In production and staging we use Solr cloud to manage our Solr index. Our configuration uses a Solr alias to point to the current Solr collection that we are using. For example, in staging the alias pdc-discovery-staging
points to the pdc-discovery-staging-1
collection.
When we index new content we create a new Solr collection (e.g. pdc-discovery-staging-2
) and index our data to this new collection. Once the indexing has completed we update our Solr alias to point to this new collection.
Our indexing process automatically toggles between pdc-discovery-staging-1
and pdc-discovery-staging-2
.
This dual collection approach allows us to index to a separate area in Solr and prevents users from seeing partial results while we are running the index process.
To make changes to the Solr schema in production/staging you need to update the files in the pul_solr repository and deploy them. The basic steps are:
Getting your changes into pul_solr configuration file for PDC Discovery
- Copy your configuration updates to pul_solr (This command assumes all your projects live in one folder on your machine)
cp solr/conf/* ../pul_solr/solr_configs/pdc-discovery/conf/
- create a Draft PR in pul_solr with your changes ( is the name of your new branch for the PR)
- Connect to the VPN.
- Optional. You can tunnel to machine running Solr
ssh -L 8983:localhost:8983 pulsys@lib-solr-staging4
if you want to see your current configuration (e.g.solrconfig.xml
orschema.xml
). - Make sure you are on the
pul-solr
repo. - Deploy the changes, e.g.
BRANCH=<branch-name> bundle exec cap solr8-staging deploy
. - verify your changes have worked and mark your PR ready for review
- Once the PR has been merged cordiante a time to deploy the changes to production
bundle exec cap solr8-production deploy
You can see the list of Capistrano environments here
The deploy will update the configuration for all Solr collections in the given environment, but it does not cause downtime. If you need to manually reload a configuration for a given Solr collection you can do it via the Solr Admin UI.

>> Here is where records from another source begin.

Simulation summary

Within DFT-r2SCAN, rhombohedral Sr2CaPd2Pt7 (space group R-3m) is found to have a magnitude of C_Q(Ca) of 2.64 MHz, a highest Ca NQR frequency of 0.566 MHz, a V_zz at the Pd nucleus of -5.35 ×10²¹ V/m², a η of the EFG at Pd of 0.00, a magnitude of C_Q(Pd) of 85.4 MHz and a highest Pd NQR frequency of 25.6 MHz.
Within DFT-r2SCAN, tetragonal TiNb2Ga4 (space group I4/mmm) is found to have a magnitude of C_Q(Nb) of 70.5 MHz, a highest Nb NQR frequency of 11.8 MHz, a V_zz at the Ga nucleus of -9.58 ×10²¹ V/m², a η of the EFG at Ga of 0.09, a magnitude of C_Q(Ga) of 39.6 MHz and a highest Ga NQR frequency of 19.8 MHz.
Within DFT-r2SCAN, chalcopyrite copper gallium sulfide is found to have a magnitude of C_Q(Ga) of 1.76 MHz, a highest Ga NQR frequency of 0.882 MHz, a V_zz at the S nucleus of -7.37 ×10²¹ V/m², a η of the EFG at S of 0.83, a magnitude of C_Q(S) of 12.4 MHz and a highest S NQR frequency of 6.85 MHz.
Within DFT-r2SCAN, tetragonal LiThAsO (space group P4/nmm) is found to have a magnitude of C_Q(Th) of 1726 MHz, a highest Th NQR frequency of 518 MHz, a V_zz at the As nucleus of 0.74 ×10²¹ V/m², a η of the EFG at As of 0.00, a magnitude of C_Q(As) of 5.60 MHz and a highest As NQR frequency of 2.80 MHz.
Within DFT-r2SCAN, trigonal SrYIO6 (space group P-31c) is found to have a magnitude of C_Q(O) of 8.64 MHz and a highest O NQR frequency of 2.59 MHz.
Within DFT-r2SCAN, rhombohedral Sc4PdZnAl2 (space group R-3m) is found to have a magnitude of C_Q(Zn) of 1.65 MHz, a highest Zn NQR frequency of 0.494 MHz, a V_zz at the Al nucleus of -0.05 ×10²¹ V/m², a η of the EFG at Al of 0.00, a magnitude of C_Q(Al) of 0.160 MHz and a highest Al NQR frequency of 0.048 MHz.
tetragonal BaCoSn3 (space group I4mm) was studied in DFT-r2SCAN, where its magnitude of C_Q(Co) equals 9.53 MHz and its highest Co NQR frequency equals 2.04 MHz.
monoclinic manganese chromate (space group P2/c) was studied in r2SCAN+U, where its magnitude of C_Q(Cr) equals 21.2 MHz and its highest Cr NQR frequency equals 10.8 MHz.
Within DFT-r2SCAN, BaSr2WO6 (space group P21/c) is found to have a magnitude of C_Q(Sr) of 48.7 MHz, a highest Sr NQR frequency of 7.58 MHz, a V_zz at the W nucleus of -6.98 ×10²¹ V/m² and a η of the EFG at W of 0.93.
hexagonal La2Pt2GeAs (space group P-6m2) was studied in DFT-r2SCAN, where its magnitude of C_Q(As) equals 106 MHz and its highest As NQR frequency equals 52.8 MHz.
Ca2Ir4AlGe3 (space group P-4m2) was studied in DFT-r2SCAN, where its magnitude of C_Q(Al) equals 3.03 MHz and its highest Al NQR frequency equals 0.908 MHz.
Within r2SCAN+rVV10, triclinic Ta2OTe4Br10 (space group P-1) is found to have a magnitude of C_Q(O) of 0.892 MHz and a highest O NQR frequency of 0.254 MHz.
orthorhombic TaNiGe (space group Pnma) was studied in DFT-r2SCAN, where its magnitude of C_Q(Ni) equals 8.43 MHz, its highest Ni NQR frequency equals 4.36 MHz, its V_zz at the Ge nucleus equals 4.64 ×10²¹ V/m², its η of the EFG at Ge equals 0.02, its magnitude of C_Q(Ge) equals 22.0 MHz and its highest Ge NQR frequency equals 3.67 MHz.
orthorhombic TaCrGa (space group Imma) was studied in DFT-r2SCAN, where its magnitude of C_Q(Cr) equals 6.80 MHz, its highest Cr NQR frequency equals 3.45 MHz, its V_zz at the Ga nucleus equals 6.71 ×10²¹ V/m², its η of the EFG at Ga equals 0.69, its magnitude of C_Q(Ga) equals 27.7 MHz and its highest Ga NQR frequency equals 14.9 MHz.
Na2SrIrO4 (space group I-4m2) was studied in DFT-r2SCAN, where its magnitude of C_Q(O) equals 3.71 MHz and its highest O NQR frequency equals 1.11 MHz.
Within DFT-r2SCAN, orthorhombic NaLa2GaS5 (space group Cmc2_1) is found to have a magnitude of C_Q(Ga) of 2.83 MHz and a highest Ga NQR frequency of 1.44 MHz.
orthorhombic KMgGaF6 (space group Imma) was studied in DFT-r2SCAN, where its magnitude of C_Q(Mg) equals 6.87 MHz, its highest Mg NQR frequency equals 2.04 MHz, its V_zz at the Ga nucleus equals 4.60 ×10²¹ V/m², its η of the EFG at Ga equals 0.23, its magnitude of C_Q(Ga) equals 19.0 MHz and its highest Ga NQR frequency equals 9.59 MHz.
orthorhombic NbNiCu (space group Immm) was studied in DFT-r2SCAN, where its magnitude of C_Q(Ni) equals 4.91 MHz, its highest Ni NQR frequency equals 2.65 MHz, its V_zz at the Cu nucleus equals 1.93 ×10²¹ V/m², its η of the EFG at Cu equals 0.60, its magnitude of C_Q(Cu) equals 10.3 MHz and its highest Cu NQR frequency equals 5.44 MHz.
monoclinic C13H13NO3S (space group P2_1) was studied in r2SCAN+rVV10, where its magnitude of C_Q(S) equals 3.96 MHz and its highest S NQR frequency equals 2.02 MHz.
Within DFT-r2SCAN, rhombohedral LaScNi2 (space group R-3m) is found to have a magnitude of C_Q(Sc) of 33.9 MHz, a highest Sc NQR frequency of 7.26 MHz, a V_zz at the Ni nucleus of 1.90 ×10²¹ V/m², a η of the EFG at Ni of 0.00, a magnitude of C_Q(Ni) of 7.43 MHz and a highest Ni NQR frequency of 3.72 MHz.
Within DFT-r2SCAN, tetragonal Sr2ZnAl7 (space group P-4m2) is found to have a magnitude of C_Q(Zn) of 10.5 MHz and a highest Zn NQR frequency of 3.16 MHz.
tetragonal Cs2TeI4Cl2 (space group I4/mmm) was studied in r2SCAN+rVV10, where its magnitude of C_Q(Cl) equals 34.0 MHz and its highest Cl NQR frequency equals 17.0 MHz.
Within DFT-r2SCAN, trigonal K3Na2BiF9 (space group P-3m1) is found to have a magnitude of C_Q(Bi) of 68.9 MHz and a highest Bi NQR frequency of 11.5 MHz.
Within DFT-r2SCAN, Mg2Cu5Ga4 (space group Fmmm) is found to have a magnitude of C_Q(Ga) of 34.9 MHz and a highest Ga NQR frequency of 17.7 MHz.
Calculated properties

CoGa<sub>5</sub>Tb (space group P4/mmm), (100) in-plane biaxial strain of +3.6%, no out-of-plane cell relaxation by PBE → N(E) within ~0.2 eV of E<sub>F</sub> 0.986 states/eV per atom, electron spin polarization in an energy window around E<sub>F</sub> -67.09 %, largest atomic spin magnetic moment 5.717 μB, ΔE vs. the undeformed cell 26.16 meV atom⁻¹, mean in-plane stress σ<sub>∥</sub> (positive = tensile) 6.054 GPa
Co<sub>7</sub>Cu (space group P4/mmm) by PBEsol → N(E) within ~0.2 eV of E<sub>F</sub> 1.157 states/eV per atom, electron spin polarization in an energy window around E<sub>F</sub> -73.36 %, largest atomic spin magnetic moment 1.663 μB
CoInNi<sub>2</sub>Sb (space group P3m1) by WC → N(E) within ~0.2 eV of E<sub>F</sub> 0.808 states/eV per atom
Al<sub>2</sub>FeO<sub>6</sub>Ru (space group R3) by PBEsol (remark: doubtful: the average over energy may be far from the value at the Fermi level itself, and can even change the other way) → N(E) within ~0.2 eV of E<sub>F</sub> 0.745 states/eV per atom, electron spin polarization in an energy window around E<sub>F</sub> -7.62 %
LiAlNb2O6 (space group Pmm2) by r2SCAN → N(E) within ~0.2 eV of E<sub>F</sub> 0.323 states/eV per atom
Co<sub>3</sub>GeMo<sub>3</sub>Si<sub>2</sub>Sn (space group Pm) by PBEsol → N(E) within ~0.2 eV of E<sub>F</sub> 0.865 states/eV per atom
CoGePdSi (space group P4mm) by PBEsol → N(E) within ~0.2 eV of E<sub>F</sub> 0.591 states/eV per atom, average Fermi velocity 3.144 10⁵ m/s
Fe<sub>2</sub>Ni (space group Cmme) by optB86b-vdW → N(E) within ~0.2 eV of E<sub>F</sub> 1.088 states/eV per atom, electron spin polarization in an energy window around E<sub>F</sub> -0.05 %, largest atomic spin magnetic moment 2.392 μB
CN<sub>2</sub>Ti<sub>3</sub> (space group I4/mmm), with the lattice vectors of Hf<sub>3</sub>CN<sub>2</sub> by LDA → N(E) within ~0.2 eV of E<sub>F</sub> 0.441 states/eV per atom
NiPd<sub>3</sub>Si<sub>4</sub> (space group R3) by LDA → N(E) within ~0.2 eV of E<sub>F</sub> 0.348 states/eV per atom
CoGePtSi (space group Pm), +0.75% (001) biaxial strain by PBE → N(E) within ~0.2 eV of E<sub>F</sub> 0.235 states/eV per atom, ΔE vs. the undeformed cell 1.355 meV atom⁻¹, mean in-plane stress σ<sub>∥</sub> (positive = tensile) 2.046 GPa
MoN<sub>4</sub>Nb<sub>2</sub>Zr (space group P-3m1), (11-20) in-plane biaxial strain of +2%, no out-of-plane cell relaxation by LDA → N(E) within ~0.2 eV of E<sub>F</sub> 0.374 states/eV per atom
NbO<sub>6</sub>Pb<sub>2</sub>Zr (space group P4/mmm), strained +1.2% in shear between [110] and [001] by PBE (remark: doubtful: the cells may differ in a second way, such as a distortion that only some of them made, so their differences needn't come from the stated change) → N(E) within ~0.2 eV of E<sub>F</sub> 0.327 states/eV per atom
AlIn<sub>4</sub>P<sub>2</sub>Sb<sub>3</sub> (space group R3m), with the lattice vectors of In<sub>4</sub>AlAs<sub>2</sub>Sb<sub>3</sub> by PBE (remark: doubtful) → N(E) within ~0.2 eV of E<sub>F</sub> 0.053 states/eV per atom
half-Heusler NiSbTi, with the lattice vectors of NiMnSb by LDA → N(E) within ~0.2 eV of E<sub>F</sub> 0.989 states/eV per atom, average Fermi velocity 2.669 10⁵ m/s, largest atomic spin magnetic moment 0.000 μB
Sb<sub>2</sub>Sn<sub>3</sub> (space group Pn-3m), with the lattice vectors of Zn<sub>3</sub>Sb<sub>2</sub> by r2SCAN (remark: doubtful: the k-mesh, or the interpolation on it, may be too coarse) → N(E) within ~0.2 eV of E<sub>F</sub> 0.513 states/eV per atom
AlNNb (space group P31m) by PBE → N(E) within ~0.2 eV of E<sub>F</sub> 0.506 states/eV per atom
B<sub>2</sub>CuNaTe<sub>4</sub> (space group I422), under 8 GPa pressure by PBEsol → N(E) within ~0.2 eV of E<sub>F</sub> 0.149 states/eV per atom
hexagonal close-packed Lu by PBE → N(E) within ~0.2 eV of E<sub>F</sub> 1.711 states/eV per atom, average Fermi velocity 3.031 10⁵ m/s
Hf<sub>2</sub>N<sub>4</sub>TiZr (space group Cm), -1.5% (001) biaxial strain by LDA → N(E) within ~0.2 eV of E<sub>F</sub> 0.340 states/eV per atom, ΔE vs. the undeformed cell 9.432 meV atom⁻¹, mean in-plane stress σ<sub>∥</sub> (positive = tensile) -9.352 GPa
CoIr<sub>2</sub>Ru (space group C2/m), (001) in-plane biaxial strain of +1.6%, no out-of-plane cell relaxation by WC → N(E) within ~0.2 eV of E<sub>F</sub> 1.204 states/eV per atom, average Fermi velocity 4.037 10⁵ m/s, electron spin polarization in an energy window around E<sub>F</sub> -9.95 %, largest atomic spin magnetic moment 1.312 μB
RuNiGe4 (space group R-3m) by LAK → N(E) within ~0.2 eV of E<sub>F</sub> 0.391 states/eV per atom
L10 FePd by WC → N(E) within ~0.2 eV of E<sub>F</sub> 0.637 states/eV per atom, average Fermi velocity 4.839 10⁵ m/s, electron spin polarization in an energy window around E<sub>F</sub> -56.12 %, largest atomic spin magnetic moment 2.934 μB [observed: ordered moment 3.01 μB (for Fe, extrapolated from room temperature to 0 K, by neutron diffraction)]
C<sub>2</sub>TaW (space group P4/mmm) by PBE → N(E) within ~0.2 eV of E<sub>F</sub> 0.409 states/eV per atom, average Fermi velocity 8.151 10⁵ m/s, Voigt–Reuss–Hill shear modulus 203.6 GPa, modulus of elasticity (Hill average) 510.4 GPa, single-crystal elastic constant C11 605.2 GPa, single-crystal elastic constant C12 322.7 GPa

DFT results

When In3Ga5P8 (Cm) is calculated with HSE06, the computed widest band gap in the vicinity of the Fermi level is 1.688 eV and the computed E_LUMO − E_HOMO is 1.688 eV. We ran HSE06+D3 on sulfur substituting for selenium (site 3 of 4) in SiSe2 (P21/c, #14) (1 in every 32 substituted) and found that its computed widest band gap in the vicinity of the Fermi level is 3.439 eV and its computed E_LUMO − E_HOMO is 3.439 eV. In experiments on undoped SiSe2 (phase not stated), the band gap is 2.4 eV. When Sb2Se2Te (R3m) is calculated with HSE06+D3(BJ), the computed widest band gap in the vicinity of the Fermi level is 0.443 eV and the computed E_LUMO − E_HOMO is 0.443 eV. When a neutral native rubidium interstitial in ordered Cs0.75Rb0.25Br (I4/mmm, #139) (calculated in a cell of 32 atoms) is calculated with r2SCAN+rVV10, the computed widest band gap in the vicinity of the Fermi level is 4.665 eV and the computed E_LUMO − E_HOMO is 0.000 eV. When Cl substituting for S (site 1 of 2) in Cu2CdGeS3Te (Cm) (1 in 12) is calculated with HSE06, the computed widest band gap in the vicinity of the Fermi level is 1.213 eV and the computed E_LUMO − E_HOMO is 0.000 eV. When Zn3Se2Te (P3m1, #156) is calculated with HSE06, the computed widest band gap in the vicinity of the Fermi level is 1.433 eV and the computed E_LUMO − E_HOMO is 1.433 eV. We ran B3LYP on a neutral Te vacancy in MnTe2S6 (C2/m) (27-atom cell) (remark: doubtful: the moment doesn't fit the electron count, so bands are partly filled on this k-mesh) and found that its computed widest band gap in the vicinity of the Fermi level is 0.230 eV, its computed E_LUMO − E_HOMO is 0.000 eV, its total spin magnetic moment of the cell is 8.5 Bohr magnetons and its largest on-site spin moment is 3.386 Bohr magnetons. We ran HSE06 on phosphorus substituting for sulfur (site 5 of 5) in Sr2B2S5 (P1, #1) (1 in every 20 substituted) and found that its computed widest band gap in the vicinity of the Fermi level is 1.970 eV, its computed E_LUMO − E_HOMO is 1.970 eV, its total spin magnetic moment of the cell is 1 Bohr magnetons and its largest on-site spin moment is 0.254 Bohr magnetons. When a neutral missing hydrogen atom in RbGaPH (P3m1, #156) (calculated in a cell of 36 atoms) is calculated with HSE06, the computed widest band gap in the vicinity of the Fermi level is 0.583 eV, the computed E_LUMO − E_HOMO is 0.517 eV, the total spin magnetic moment of the cell is 1 Bohr magnetons and the largest on-site spin moment is 0.159 Bohr magnetons. We ran r2SCAN on a neutral O vacancy (site 3 of 3) in Ba2LaNbO6 (P21/c) (40-atom cell) (remark: doubtful: the moment doesn't fit the electron count, so bands are partly filled on this k-mesh) and found that its computed widest band gap in the vicinity of the Fermi level is 2.557 eV and its computed E_LUMO − E_HOMO is 0.000 eV. When sodium substituting for barium in Ba2OsInO6 (Fm-3m, #225) (1 in every 6 substituted) is calculated with r2SCAN+D3(BJ) (remark: not the ground state), the computed widest band gap in the vicinity of the Fermi level is 0.754 eV and the computed E_LUMO − E_HOMO is 0.000 eV. When a neutral missing sulfur atom (next to 2 Bi and 1 La) in Rb2LaBiS4 (P2/m, #10) (calculated in a cell of 32 atoms) is calculated with DD-r2SCANH, the computed widest band gap in the vicinity of the Fermi level is 2.054 eV and the computed E_LUMO − E_HOMO is 2.054 eV. When a neutral missing oxygen atom (site 1 of 2) in LiGaMn2O6 (R3, #146) (calculated in a cell of 40 atoms) is calculated with HSE06, the computed widest band gap in the vicinity of the Fermi level is 1.152 eV, the computed E_LUMO − E_HOMO is 0.000 eV, the total spin magnetic moment of the cell is 26 Bohr magnetons and the largest on-site spin moment is 3.595 Bohr magnetons. When gold substituting for zirconium in ZrO2 (P42/nmc, #137) (1 in every 16 substituted) is calculated with r2SCAN+D3(BJ)-ATM (remark: doubtful), the computed widest band gap in the vicinity of the Fermi level is 1.858 eV. In experiments on undoped ZrO2 (tetragonal, P42/nmc), the band gap is 5.8 eV. When a neutral missing germanium atom (site 4 of 6) in SnGe6Se3Te4 (Cm, #8) (calculated in a cell of 42 atoms) is calculated with HSE06, the computed widest band gap in the vicinity of the Fermi level is 0.365 eV and the computed E_LUMO − E_HOMO is 0.000 eV. We ran HSE06 on a neutral missing indium atom (site 1 of 3) in a sheet of ordered In0.875Ga0.125Se (calculated in a cell of 32 atoms) and found that its computed widest band gap in the vicinity of the Fermi level is 0.635 eV and its computed E_LUMO − E_HOMO is 0.000 eV. When hydrogen substituting for oxygen (site 1 of 6) in Bi2S3O12 (C2/c, #15) (1 in every 24 substituted) is calculated with HSE06, the computed widest band gap in the vicinity of the Fermi level is 2.675 eV, the computed E_LUMO − E_HOMO is 2.213 eV, the total spin magnetic moment of the cell is 1 Bohr magnetons and the largest on-site spin moment is 0.249 Bohr magnetons. We ran HSE06 on a neutral missing chlorine atom in RbCl2F (P4/mmm, #123) (calculated in a cell of 32 atoms) and found that its computed widest band gap in the vicinity of the Fermi level is 2.856 eV, its computed E_LUMO − E_HOMO is 2.856 eV and its total spin magnetic moment of the cell is 1 Bohr magnetons. When KNaTa2O6 (Amm2, #38) is calculated with HSE06, the computed widest band gap in the vicinity of the Fermi level is 3.641 eV and the computed E_LUMO − E_HOMO is 3.641 eV. We ran HSE06 on indium substituting for silicon (4-fold site) in Co3Si7 (Im-3m, #229) (1 in every 28 substituted) and found that its computed widest band gap in the vicinity of the Fermi level is 0.363 eV and its computed E_LUMO − E_HOMO is 0.000 eV. We ran HSE06 on gold substituting for manganese in tetragonal perovskite KMnF3 (I4/mcm, #140) (1 in every 8 substituted) and found that its computed widest band gap in the vicinity of the Fermi level is 2.588 eV, its computed E_LUMO − E_HOMO is 0.000 eV, its total spin magnetic moment of the cell is 4 Bohr magnetons and its largest on-site spin moment is 4.627 Bohr magnetons. When NbVO5 (Pnma, #62) is calculated with CAM-B3LYP, the computed widest band gap in the vicinity of the Fermi level is 6.309 eV and the computed E_LUMO − E_HOMO is 6.309 eV. We ran r2SCAN+SOC on brownmillerite-type Ca2Al2O5 and found that its computed widest band gap in the vicinity of the Fermi level is 4.361 eV and its computed E_LUMO − E_HOMO is 4.361 eV. We ran rVV10 on a neutral W-on-Mo antisite (site 1 of 2) in WMoSe3Te (Pmm2) (24-atom cell) and found that its computed widest band gap in the vicinity of the Fermi level is 0.713 eV and its computed E_LUMO − E_HOMO is 0.713 eV.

You can view the Honeybadger Uptime check. Currently it checks every minute and will report downtime when two checks fail in a row (i.e. we should know within 2 minutes).
To be notified of downtime enable notifications in Honeybadger under: Settings + Alerts & Integrtions + email (Edit). Enable notifications for "Uptime Events" for "PDC Discovery Production". Notice that email notifications settings are per project.
There is a data feed at /pppl_reporting_feed.json
.
It provides a feed of the full JSON blob from PDC Describe for every object tagged as belonging to the Princeton Plasma Physics Laboratory group, sorted by most recently updated first. This is so PPPL can harvest data sets to report to OSTI.
This feed can be paged through using the parameters per_page
and page
, like this:
https://pdc-discovery-staging.princeton.edu/discovery/pppl_reporting_feed.json?per_page=2&page=3
Mailcatcher is a gem that can also be installed locally. See the mailcatcher documentation for how to run it on your machine.
To See mail that has been sent on the staging server you can utilize capistrano to open up both mailcatcher consoles in your browser.
cap staging mailcatcher:console
Look in your default browser for the consoles
Emails on production are sent via Pony Express.